A highlight of the film and an extremely innovative transition for its time (yes, Dungan was that rare filmmaker who gave a great deal of thought to his transitions from scene to scene) is the one where through an interlude of a song (Nandhabala), the young Meera becomes her adult version. This also gives Subbulakshmi the best possible introduction in  the film as we are first hear her incredible voice and then are treated to a beautiful close-up of her singing Murali Mohana. Other high points include showing the plotting of giving Meera poison done in dramatic shadow play and Dungan’s fine use of montage in a series of documentary-like shots showing the local people of the land sing Meera’s devotional songs. Again, visually through the music, he is able to let us know the spread of Meera’s fame and the popularity of her devotional songs all over. Another nice touch is a delicate dolly shot coordinated over an evocative flute piece that moves in towards Kumari Kamala playing the young Krishna. This is the beginning of a charming dream sequence as little Meera imagines herself dancing like Radha with the Lord.
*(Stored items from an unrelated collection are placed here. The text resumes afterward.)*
Compound, Symmetry, Case, Method, Remark, Result
wurtzite indium(III) phosphide, "P63mc, hexagonal", "In antisite on the P site, in the growth that favours it most", r²SCAN+rVV10 with HSE06 band edges, -, energy of formation for net charge +4 with the electron chemical potential at the VBM 2.03 eV; energy of formation for net charge +3 with the electron chemical potential at the VBM 1.71 eV; energy of formation for net charge +2 with the electron chemical potential at the VBM 1.56 eV; energy of formation for net charge +1 with the electron chemical potential at the VBM 1.70 eV; energy of formation for net charge 0 with the electron chemical potential at the VBM 2.25 eV; energy of formation for net charge -1 with the electron chemical potential at the VBM 3.13 eV
triclinic GeAsP, "P1, triclinic", -, r²SCAN+rVV10, -, energy of exfoliation 26.3 meV/Å^2; exfoliation energy 111 meV per atom; ΔV_vac across the monolayer 0.44 eV; overall nucleus-to-nucleus thickness of the 2D sheet 3.21 Å
monoclinic Fe7Sn8, "P2/m, monoclinic", "(10-1) face, terminated by a half-occupied layer of Fe over Sn", r2SCAN, -, work function Φ 4.43 eV
tetragonal BaTe3 (barium tritelluride), "P-421m, tetragonal", "N on the Te site, site 4e at 0.2 0.7 0.5", r²SCAN+rVV10 with HSE06 band edges, -, unpaired electron number in the q = +1 state 0.00; unpaired electron number in the q = 0 state 1; unpaired electron number in the q = -1 state 0.00
rhombohedral CuSbS3, "R-3, rhombohedral", Tb on the Cu site, r²SCAN+rVV10 with HSE06 band edges, further charges may be stable; 4f levels left out, (2+/+) CTL above the VBM 0.83 eV; (2+/+) CTL below the CBM 0.04 eV; (+/0) CTL above the VBM 0.86 eV; (+/0) CTL below the CBM 0.01 eV
hexagonal TiNiGa, "P-62m, hexagonal", "(10-10) face, terminated by TiNiGa over Ga", r2SCAN, -, work function Φ 4.41 eV
cristobalite-type boron arsenate, -, "(112) face, terminated by O over BAs, from the bulk band edges", HSE06, -, conduction band minimum below the vacuum level 4.94 eV
orthorhombic Sr3MgGe2, "Ibam, orthorhombic", "(010) face, terminated by Sr over Ge, from the bulk band edges", HSE06, -, valence band maximum below the vacuum level 2.62 eV
orthorhombic La3Cu, "Cmcm, orthorhombic", "(010) face, terminated by La over 2 La", r2SCAN, -, displacement of surface lanthanum atoms away from the middle of the slab -0.40 Å
triclinic In3AsSe6, "P-1, triclinic", Ge on the As site, r²SCAN+rVV10 with HSE06 band edges, further charges may be stable, (+/-) CTL above the VBM 0.63 eV; (+/-) CTL below the CBM 0.78 eV
c-indium(III) oxide, -, Ti on the In site adjacent to Mg on the In site, HSE06, -, (+/0) CTL above the VBM 0.45 eV; (+/0) CTL below the CBM 2.16 eV
orthorhombic Si2ON2 (disilicon dinitride oxide), "Cmc21, orthorhombic", C on the O site, r²SCAN with HSE06 band edges, -, "zero-phonon line (ZPL) for hole capture at q = -1 3.47 eV; structural relaxation energy after a defect of charge -1 captures a hole 0.98 eV; average vibrational quantum for hole capture by a center of charge -1 80 meV; Huang–Rhys factor S (lower bound, hole capture, q = -1) 12.3; classical activation barrier to radiationless hole capture at a centre of charge -1 1.57 eV; E_em (radiative h⁺ capture, initial charge -1) 2.48 eV"
B2AsP, P-4m2, As vacancy, r²SCAN with HSE06 band edges, further charges may be stable, "zero-phonon energy for electron capture at a centre of charge +1 0.99 eV; lattice relaxation energy for electron capture by the +1 charge state 0.07 eV; emission peak energy for radiative electron capture in charge state +1 0.93 eV; spectral width of the emission at T = 300 K (e⁻ capture, initial q = +1) 0.14 eV"
tetragonal Ba2ZnN2, "I4/mmm, tetragonal", K on the Ba site, HSE06, -, (+/-) CTL above the VBM 0.12 eV; (+/-) CTL below the CBM 1.15 eV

Having a stronger instinct for the documentary rather than fiction, Dungan always preferred to film outdoors and on real locations rather than stay bound to the studios as most Indian films were at the time. Besides the necessary studio work at Newtone Studios, Meera is filmed at Dwarka and Brindavan, besides Jaipur and Udaipur amongst other locations thus giving it a look and feel that would never have been possible had these bits been filmed on studio sets. In fact, the film is shot at many places and temples that have a strong relevance to Meera’s actual life.

Meera is Subbulakshmi’s film all the way and though expectedly her singing takes centre-stage, it has to be said she looks stunning in the film. But that is hardly surprising as Dungan and cinematographer Jiten Bannerjee did a dress rehearsal on how to light her up by having a bust of the singer made and then doing elaborate tests on it to see how best and from which angles to photograph her.  The result is there for all to see. Radha Viswanathan, Subbulakshmi’s daughter, acquits herself rather well as the young Meera, both as an actress and showing she possesses a fine singing voice as well.  However, Chittor V Nagaiah is miscast as Meera’s husband, Bhoj Raj, the crown prince of Mewar. Though a fine actor and singer in his own right, he simply lacks the regal presence and body language of a Rajput ruler and fails to make much of an impact in the film. Interestingly, a heavily made up and almost unrecognizable MG Ramachandran (MGR) plays a small role in his pre-hero days in the film.

Music, of course, is a highlight of the film. The devotional songs, while obviously not using Meera’s real poems as she wrote and composed them in a different language, are lovingly composed by SV Venkatraman for Subbulakshmi who does full justice to them. The film has over 20 songs, each of them extremely popular with Kaatrinile Varun Geetham being easily the most well-known song of the film. However, the song is hardly original. It is inspired from the Sheela Sarkar sung and Kamal Dasgupta composed non-film song Toot Gayi Man Beena. Besides the music, special mention also has to be made of Jiten Bannerjee’s evocative camerawork.

Meera proved to be an extremely successful at the box office and continues to be regarded as one of the classics of Tamil cinema. Its popularity would lead to a Hindi version, also directed by Dungan and released in 1947, which would make Subbulakshmi a household name all over the country.